In an actual dielectric, circumstances will no doubt be very different from those of the simple case here treated. Yet we seem justified in concluding that, according to the electromagnetics of Lorentz, a local torque of appreciable magnitude is very likely to act upon a moving polarized dielectric and that this torque might conceivably mask completely the effects of the torques upon the true and apparent charges.

8. The Effect of the Mica in Trouton and Noble's Condenser remains therefore in doubt. It may have caused the null result; more likely, however, being crystalline, it should have greatly increased the effect, perhaps with a reversal of sign.

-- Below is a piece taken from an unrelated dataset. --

* monoclinic zirconium(IV) oxide, Znᵢ center, with the pure elements as reservoirs: HSE06 hybrid DFT (remark: a lower state may be missing; not checked against measurements) energy of defect formation with the Fermi level at the gap centre 1.36 eV, thermodynamically stable charge state at EF = E_VBM + Eg/2 2 e, formation energy (charge +2, Fermi level at VBM) -3.91 eV, formation energy (charge 0, Fermi level at VBM) 4.56 eV
* gas-phase dissociative ionization e⁻ + Ni(EtCp) → Ni⁺ + EtCp + 2 e⁻: B2GP-PLYP-D3(BJ)//ωB97X-D3(BJ) (remark: not checked against measurements) reaction threshold energy from thermochemistry at 0 K 10.43 eV
* reactant complex for C₆H₅NH₂ + cyclo[OSiH₂OSiH₂OSiH₂OSiH₂] → C₆H₅NHSiH₂OSiH₂OSiH₂OSiH₂OH in the gas phase, singlet; second reactant: a molecular model of a siloxane ring of four Si; surface modeled: silica: PW6B95-D3(BJ)//ωB97X-D3(BJ) (remark: not checked against measurements) relative enthalpy ΔH at 298 K (isolated reactants taken as zero) -32.9 kJ mol⁻¹
* wurtzite AlN alloyed with Mg and Si at 8.33% and 8.33% of the cation sites, respectively, (0001) film at +1% biaxial strain, one quasi-random Al40Mg4Si4N48 cell, single domain: DFT-LDA (remark: the same calculation in r2SCAN+rVV10 missed its lab check) out-of-plane d33,f of a substrate-clamped film 5.78 pm/V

9. The Fine-Structure of the Charge on the Plates might conceivably have a similar effect. The removal or addition of electrons on the surface might form doublets with axes more or less parallel to the surface, and these, by urging the plates toward a position at right angles to the motion, might mask the main effect. Such an effect could be distinguished in a repetition of the experiment through the circumstance that it would depend only on the charge and not, like the main torque, also upon the difference of potential.

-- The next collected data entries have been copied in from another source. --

First-principles data

HSE gives a copper-for-indium substitution in AlIn3As4 (space group No. 215) (ordered structure, atoms exchanged with the bulk elements) (remark: not checked against measurements) a defect formation enthalpy with the Fermi energy at midgap of 1.97 eV, a q minimizing the formation energy E_f(q) at E_F = E_g/2 above the VBM of -1 e, a formation energy E_f of the defect with charge -1 for a Fermi level at the top of the valence band of 2.49 eV and a formation energy E_f of the defect with charge -2 for a Fermi level at the top of the valence band of 3.16 eV.
HSE predicts that Y on C's site in 4H-SiC (space group P63mc) (on the 2a site with 4 Si neighbours at a mean 1.89 Å, with the pure elements as reservoirs) (remark: a hybrid suits this metal reservoir poorly; not checked against measurements) has a defect formation enthalpy with the Fermi energy at midgap of 9.32 eV, a q minimizing the formation energy E_f(q) at E_F = E_g/2 above the VBM of 2 e, a formation energy E_f of the defect with charge +4 for a Fermi level at the top of the valence band of 4.46 eV, a formation energy E_f of the defect with charge +3 for a Fermi level at the top of the valence band of 4.96 eV, a formation energy E_f of the defect with charge +2 for a Fermi level at the top of the valence band of 6.18 eV and a formation energy E_f of the defect with charge +1 for a Fermi level at the top of the valence band of 8.14 eV.
rev-vdW-DF2 with HSE06 band edges predicts that Cr on Si's site in GeSi3 (space group P-4m2) (an ordered alloy, on the 2g site with 2 Si + 2 Ge neighbours at a mean 2.38 Å, with the pure elements as reservoirs) (remark: not checked against measurements) has a defect formation enthalpy with the Fermi energy at midgap of 2.27 eV and a q minimizing the formation energy E_f(q) at E_F = E_g/2 above the VBM of 0.00 e.
HSE predicts that Si on Ga's site in wurtzite GaN (space group P63mc) (with the pure elements as reservoirs) (remark: not checked against measurements) has a defect formation enthalpy with the Fermi energy at midgap of -1.78 eV, a q minimizing the formation energy E_f(q) at E_F = E_g/2 above the VBM of 1 e and a formation energy E_f of the defect with charge +1 for a Fermi level at the top of the valence band of -3.39 eV.
r²SCAN with HSE06 band edges predicts that a beryllium-for-zirconium substitution in monoclinic ZrO2 (chemical potentials referenced to the elemental phases) (remark: not checked against measurements) has a defect formation enthalpy with the Fermi energy at midgap of 5.96 eV and a q minimizing the formation energy E_f(q) at E_F = E_g/2 above the VBM of -2 e.
rev-vdW-DF2 with HSE06 band edges predicts that a zirconium-for-aluminum substitution in B3 AlP (chemical potentials referenced to the elemental phases) (remark: not checked against measurements) has a defect formation enthalpy with the Fermi energy at midgap of 0.75 eV and a q minimizing the formation energy E_f(q) at E_F = E_g/2 above the VBM of 1 e.
HSE predicts that the magnesium interstitial in ferroelectric NbLiO3 (chemical potentials referenced to the elemental phases) (remark: a lower state may be missing; the guest may have taken a host atom's site; not checked against measurements) has a defect formation enthalpy with the Fermi energy at midgap of -4.13 eV, a q minimizing the formation energy E_f(q) at E_F = E_g/2 above the VBM of 2 e, a formation energy E_f of the defect with charge +2 for a Fermi level at the top of the valence band of -9.36 eV and a formation energy E_f of the defect with charge +1 for a Fermi level at the top of the valence band of -4.75 eV.
HSE predicts that a hafnium-for-germanium substitution in cristobalite-like GeSe2 (space group No. 122) (chemical potentials referenced to the elemental phases) (remark: a hybrid suits this metal reservoir poorly; not checked against measurements) has a defect formation enthalpy with the Fermi energy at midgap of -2.12 eV, a q minimizing the formation energy E_f(q) at E_F = E_g/2 above the VBM of 0.00 e, a formation energy E_f of the defect with charge 0 for a Fermi level at the top of the valence band of -2.12 eV and a formation energy E_f of the defect with charge -2 for a Fermi level at the top of the valence band of 1.53 eV.
rev-vdW-DF2 with HSE06 band edges predicts that a sulfur-for-selenium substitution in As2Se3 (space group No. 12) (Wyckoff position 4i, 3-fold coordinated by As at 2.64 Å on average, Δμ_i = 0 for all elements (elemental references)) (remark: not checked against measurements) has a defect formation enthalpy with the Fermi energy at midgap of -0.06 eV and a q minimizing the formation energy E_f(q) at E_F = E_g/2 above the VBM of 0.00 e.
rev-vdW-DF2 with HSE06 band edges gives a nickel-for-indium substitution in wurtzite InN (space group No. 186) (chemical potentials referenced to the elemental phases) (remark: an unsure finite-size correction; not checked against measurements) a defect formation enthalpy with the Fermi energy at midgap of 2.19 eV and a q minimizing the formation energy E_f(q) at E_F = E_g/2 above the VBM of 0.00 e.
r²SCAN with HSE06 band edges predicts that an iridium-for-tin substitution in cassiterite (SnO2) (chemical potentials referenced to the elemental phases) (remark: not checked against measurements) has a defect formation enthalpy with the Fermi energy at midgap of 2.75 eV and a q minimizing the formation energy E_f(q) at E_F = E_g/2 above the VBM of 1 e.
rev-vdW-DF2 with HSE06 band edges gives Gd on Al's site in CuAu-ordered GaAlAs2 (space group P-4m2) (an ordered alloy, with the pure elements as reservoirs) (remark: the guest's 4f shell is frozen; not checked against measurements) a defect formation enthalpy with the Fermi energy at midgap of 0.39 eV and a q minimizing the formation energy E_f(q) at E_F = E_g/2 above the VBM of 0.00 e.
rev-vdW-DF2 with HSE06 band edges predicts that a hydrogen-for-antimony substitution in zinc-blende InSb (chemical potentials referenced to the elemental phases) (remark: an unsure finite-size correction; not checked against measurements) has a defect formation enthalpy with the Fermi energy at midgap of 1.95 eV and a q minimizing the formation energy E_f(q) at E_F = E_g/2 above the VBM of 0.00 e.
rev-vdW-DF2 with HSE06 band edges predicts that an antimony-for-aluminum substitution in Al7BN8 (space group No. 8) (chemically ordered alloy, 4b position with a first shell of 4 N at a mean radius of 1.90 Å, each μ fixed at its elemental-phase value) (remark: not checked against measurements) has a defect formation enthalpy with the Fermi energy at midgap of 6.06 eV and a q minimizing the formation energy E_f(q) at E_F = E_g/2 above the VBM of 2 e.
HSE predicts that the magnesium interstitial in ordered inverse spinel SnZn2O4 (space group No. 91) (chemical potentials referenced to the elemental phases) (remark: a lower state may be missing; the guest may have taken a host atom's site; not checked against measurements) has a defect formation enthalpy with the Fermi energy at midgap of -3.00 eV, a q minimizing the formation energy E_f(q) at E_F = E_g/2 above the VBM of 2 e and a formation energy E_f of the defect with charge +2 for a Fermi level at the top of the valence band of -6.33 eV.
rev-vdW-DF2 with HSE06 band edges gives a fluorine-for-oxygen substitution in β-Ga2O3 (space group No. 12) (Wyckoff position 4i, 3-fold coordinated by Ga at 1.91 Å on average, Δμ_i = 0 for all elements (elemental references)) (remark: not checked against measurements) a defect formation enthalpy with the Fermi energy at midgap of -1.26 eV and a q minimizing the formation energy E_f(q) at E_F = E_g/2 above the VBM of 1 e.
HSE predicts that a chlorine-for-oxygen substitution in tetragonal TiPbO3 (Wyckoff 1b, 1 × Ti at ⟨d⟩ = 1.76 Å, all Δμ = 0 relative to the elements) (remark: not checked against measurements) has a defect formation enthalpy with the Fermi energy at midgap of 1.85 eV, a q minimizing the formation energy E_f(q) at E_F = E_g/2 above the VBM of 1 e, a formation energy E_f of the defect with charge +1 for a Fermi level at the top of the valence band of 0.28 eV and a formation energy E_f of the defect with charge 0 for a Fermi level at the top of the valence band of 2.60 eV.
HSE predicts that a nickel-for-zinc substitution in zinc-blende ZnTe (chemical potentials referenced to the elemental phases) (remark: a hybrid suits this metal reservoir poorly; not checked against measurements) has a defect formation enthalpy with the Fermi energy at midgap of 0.61 eV, a q minimizing the formation energy E_f(q) at E_F = E_g/2 above the VBM of -1 e, a formation energy E_f of the defect with charge 0 for a Fermi level at the top of the valence band of 0.79 eV and a formation energy E_f of the defect with charge -1 for a Fermi level at the top of the valence band of 1.78 eV.
HSE gives an antimony-for-phosphorus substitution in cubic InP (space group No. 216) (chemical potentials referenced to the elemental phases) (remark: not checked against measurements) a defect formation enthalpy with the Fermi energy at midgap of 0.67 eV, a q minimizing the formation energy E_f(q) at E_F = E_g/2 above the VBM of 0.00 e and a formation energy E_f of the defect with charge 0 for a Fermi level at the top of the valence band of 0.67 eV.
rev-vdW-DF2 with HSE06 band edges predicts that an arsenic-for-boron substitution in zinc-blende BN (chemical potentials referenced to the elemental phases) (remark: an unsure finite-size correction; not checked against measurements) has a defect formation enthalpy with the Fermi energy at midgap of 10.20 eV and a q minimizing the formation energy E_f(q) at E_F = E_g/2 above the VBM of 2 e.
r²SCAN with HSE06 band edges gives C on O's site in HfO2 (space group P42/nmc) (with the pure elements as reservoirs) (remark: an unsure finite-size correction; not checked against measurements) a defect formation enthalpy with the Fermi energy at midgap of 7.34 eV and a q minimizing the formation energy E_f(q) at E_F = E_g/2 above the VBM of 6 e.
rev-vdW-DF2 with HSE06 band edges predicts that a lead-for-tantalum substitution in B-Ta2O5 (chemical potentials referenced to the elemental phases) (remark: not checked against measurements) has a defect formation enthalpy with the Fermi energy at midgap of 8.08 eV and a q minimizing the formation energy E_f(q) at E_F = E_g/2 above the VBM of -1 e.
HSE gives the nitrogen interstitial in diamond (C) (chemical potentials referenced to the elemental phases) (remark: a lower state may be missing; not checked against measurements) a defect formation enthalpy with the Fermi energy at midgap of 9.79 eV, a q minimizing the formation energy E_f(q) at E_F = E_g/2 above the VBM of 0.00 e, a formation energy E_f of the defect with charge +1 for a Fermi level at the top of the valence band of 9.08 eV, a formation energy E_f of the defect with charge 0 for a Fermi level at the top of the valence band of 9.79 eV and a formation energy E_f of the defect with charge -1 for a Fermi level at the top of the valence band of 13.74 eV.
HSE predicts that an indium-for-cerium substitution in ceria (CeO2) (chemical potentials referenced to the elemental phases) (remark: a hybrid suits this metal reservoir poorly; not checked against measurements) has a defect formation enthalpy with the Fermi energy at midgap of 8.61 eV, a q minimizing the formation energy E_f(q) at E_F = E_g/2 above the VBM of -1 e, a formation energy E_f of the defect with charge +2 for a Fermi level at the top of the valence band of 6.42 eV, a formation energy E_f of the defect with charge +1 for a Fermi level at the top of the valence band of 7.44 eV and a formation energy E_f of the defect with charge -1 for a Fermi level at the top of the valence band of 10.42 eV.
r²SCAN with HSE06 band edges gives a sulfur-for-nitrogen substitution in sinoite (Si2ON2) (chemical potentials referenced to the elemental phases) (remark: not converged with the cell's size; not checked against measurements) a defect formation enthalpy with the Fermi energy at midgap of 3.78 eV and a q minimizing the formation energy E_f(q) at E_F = E_g/2 above the VBM of 1 e.
rev-vdW-DF2 with HSE06 band edges gives the phosphorus interstitial in alpha-SnO (space group No. 129) (chemical potentials referenced to the elemental phases) (remark: an unsure finite-size correction; a lower state may be missing; not checked against measurements) a defect formation enthalpy with the Fermi energy at midgap of 2.41 eV and a q minimizing the formation energy E_f(q) at E_F = E_g/2 above the VBM of -1 e.
rev-vdW-DF2 with HSE06 band edges predicts that interstitial Mg in GaAl7N8 (space group Cm) (an ordered alloy, with the pure elements as reservoirs) (remark: a lower state may be missing; not checked against measurements) has a defect formation enthalpy with the Fermi energy at midgap of 4.26 eV and a q minimizing the formation energy E_f(q) at E_F = E_g/2 above the VBM of 2 e.
HSE predicts that C on Ga's site in zinc-blende GaP (space group F-43m) (with the pure elements as reservoirs) (remark: not checked against measurements) has a defect formation enthalpy with the Fermi energy at midgap of 5.03 eV, a q minimizing the formation energy E_f(q) at E_F = E_g/2 above the VBM of 1 e, a formation energy E_f of the defect with charge +1 for a Fermi level at the top of the valence band of 3.90 eV, a formation energy E_f of the defect with charge 0 for a Fermi level at the top of the valence band of 5.08 eV and a formation energy E_f of the defect with charge -1 for a Fermi level at the top of the valence band of 6.49 eV.
r²SCAN+rVV10 with HSE06 band edges gives a rhenium-for-germanium substitution in rhombohedral GeTe (chemical potentials referenced to the elemental phases) (remark: not checked against measurements) a defect formation enthalpy with the Fermi energy at midgap of 2.62 eV and a q minimizing the formation energy E_f(q) at E_F = E_g/2 above the VBM of 0.00 e.
rev-vdW-DF2 with HSE06 band edges gives interstitial As in rhombohedral Sb2Te3 (space group R-3m) (with the pure elements as reservoirs) (remark: an unsure finite-size correction; a lower state may be missing; not checked against measurements) a defect formation enthalpy with the Fermi energy at midgap of 1.61 eV and a q minimizing the formation energy E_f(q) at E_F = E_g/2 above the VBM of -1 e.
HSE predicts that the silver interstitial in 2H-WSe2 (chemical potentials referenced to the elemental phases) (remark: a lower state may be missing; not checked against measurements) has a defect formation enthalpy with the Fermi energy at midgap of 2.18 eV, a q minimizing the formation energy E_f(q) at E_F = E_g/2 above the VBM of 1 e, a formation energy E_f of the defect with charge +1 for a Fermi level at the top of the valence band of 1.43 eV and a formation energy E_f of the defect with charge 0 for a Fermi level at the top of the valence band of 2.78 eV.
HSE gives a tantalum-for-gallium substitution in GaInZnO4 (space group No. 160) (chemical potentials referenced to the elemental phases) (remark: a hybrid suits this metal reservoir poorly; not checked against measurements) a defect formation enthalpy with the Fermi energy at midgap of -3.83 eV, a q minimizing the formation energy E_f(q) at E_F = E_g/2 above the VBM of 2 e and a formation energy E_f of the defect with charge +2 for a Fermi level at the top of the valence band of -6.87 eV.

10. The Explanation by Relativity of the null result is a dynamical one and is fully given in Laue's Relativitätstheorie. The torque occurs as a secondary effect superposed upon the far larger electrostatic attraction between the plates: according to Relativity, the intermolecular stresses which balance the latter attraction do not obey Newton's

Third Law but themselves produce a torque which just balances the electromagnetic one. The null result is thus explained, not exactly by the Lorentz-FitzGerald contraction itself, but rather as a consequence of the same cause that produces this contraction.

11. Other Ways of Excape are hard to find. So far as the writer is aware, there is no rival to the Maxwell-Lorentz theory which explains all ordinary phenomena (including Hertzian waves) and also removes the torque on the condenser. Of course, drag of the ether by the earth would do it, but this assumption leads to well-known difficulties. Instead of speculating upon possible modifications of electromagnetic theory it seems more profitable to pass in review the experimental facts upon which the prediction of the torque rests. They are (for vacuum as dielectric):

(1). Moving charged bodies generate a magnetic field. The charged body used in experiments like Rowland's is very similar to either plate of our condenser, the only important difference being that in those experiments the average convection current was closed.

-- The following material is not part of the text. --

Simulation summary

With DD-r2SCANH, we obtain for the neutral v_V defect in V₂NiF₁₂ [P1̄, triclinic] (45-atom supercell) a calculated energy of the lowest unoccupied state relative to the highest occupied state of 2.373 eV and a largest local spin magnetic moment μ_spin of 1.988 Bohr magnetons.

With PBEsol, we obtain for the Si_P defect (site 3 of 3) in Al₃Ga₄P₃Sb₄ [R3m, rhombohedral] (16.7% Si doping) a calculated energy of the lowest unoccupied state relative to the highest occupied state of 0.000 eV.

Computed values

r2SCAN meta-GGA predicts that a two-dimensional (2D) nanosheet of Cr₂SOBr₂ (remark: doubtful: it includes the strain energy of another functional's geometry) has a mixing enthalpy ΔH_mix with respect to CrSBr and CrOBr in the same 2D structure of 194.5 meV/atom.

(2). Magnetic fields (of certain kinds, at least) act on moving charged bodies (probably verified only for charged molecules or electrons).

(3). No difference has yet been detected between magnetic fields arising from different causes.

These basic facts lead by very simple reasoning to the predicted torque. As a matter of logic one might attack the sufficiency of the present experimental basis for (2) and (3), but the prospect of discovering any error at this point seems very small. Perhaps the most promising thing to try out would be whether a moving charged conductor really is acted upon by a magnetic field.

12. In Conclusion, the situation may be summed up as follows:

Trouton and Noble's negative result might have been due to either (1) insufficient sensitiveness of their apparatus (Sec. 5), or (2) insufficient distribution of their observations over different times of year (Sec. 5), or (3) a special effect of the mica dielectric (Sec. 7, 8), or (4) a similar special effect in the charged surface of the plates (Sec. 7, 9).

If, however, it be accepted as an experimental fact that an air condenser never experiences a torque due to the earth's motion, then this fact speaks forcibly in favor of Relativity and can hardly be explained on any other basis.

Probably few physicists will refuse today to accept this as an experimental fact, nevertheless the importance of the problem seems to justify a repetition of the experiment, with observations taken on an air condenser, at different times both of day and of year, and with various. distances between the plates.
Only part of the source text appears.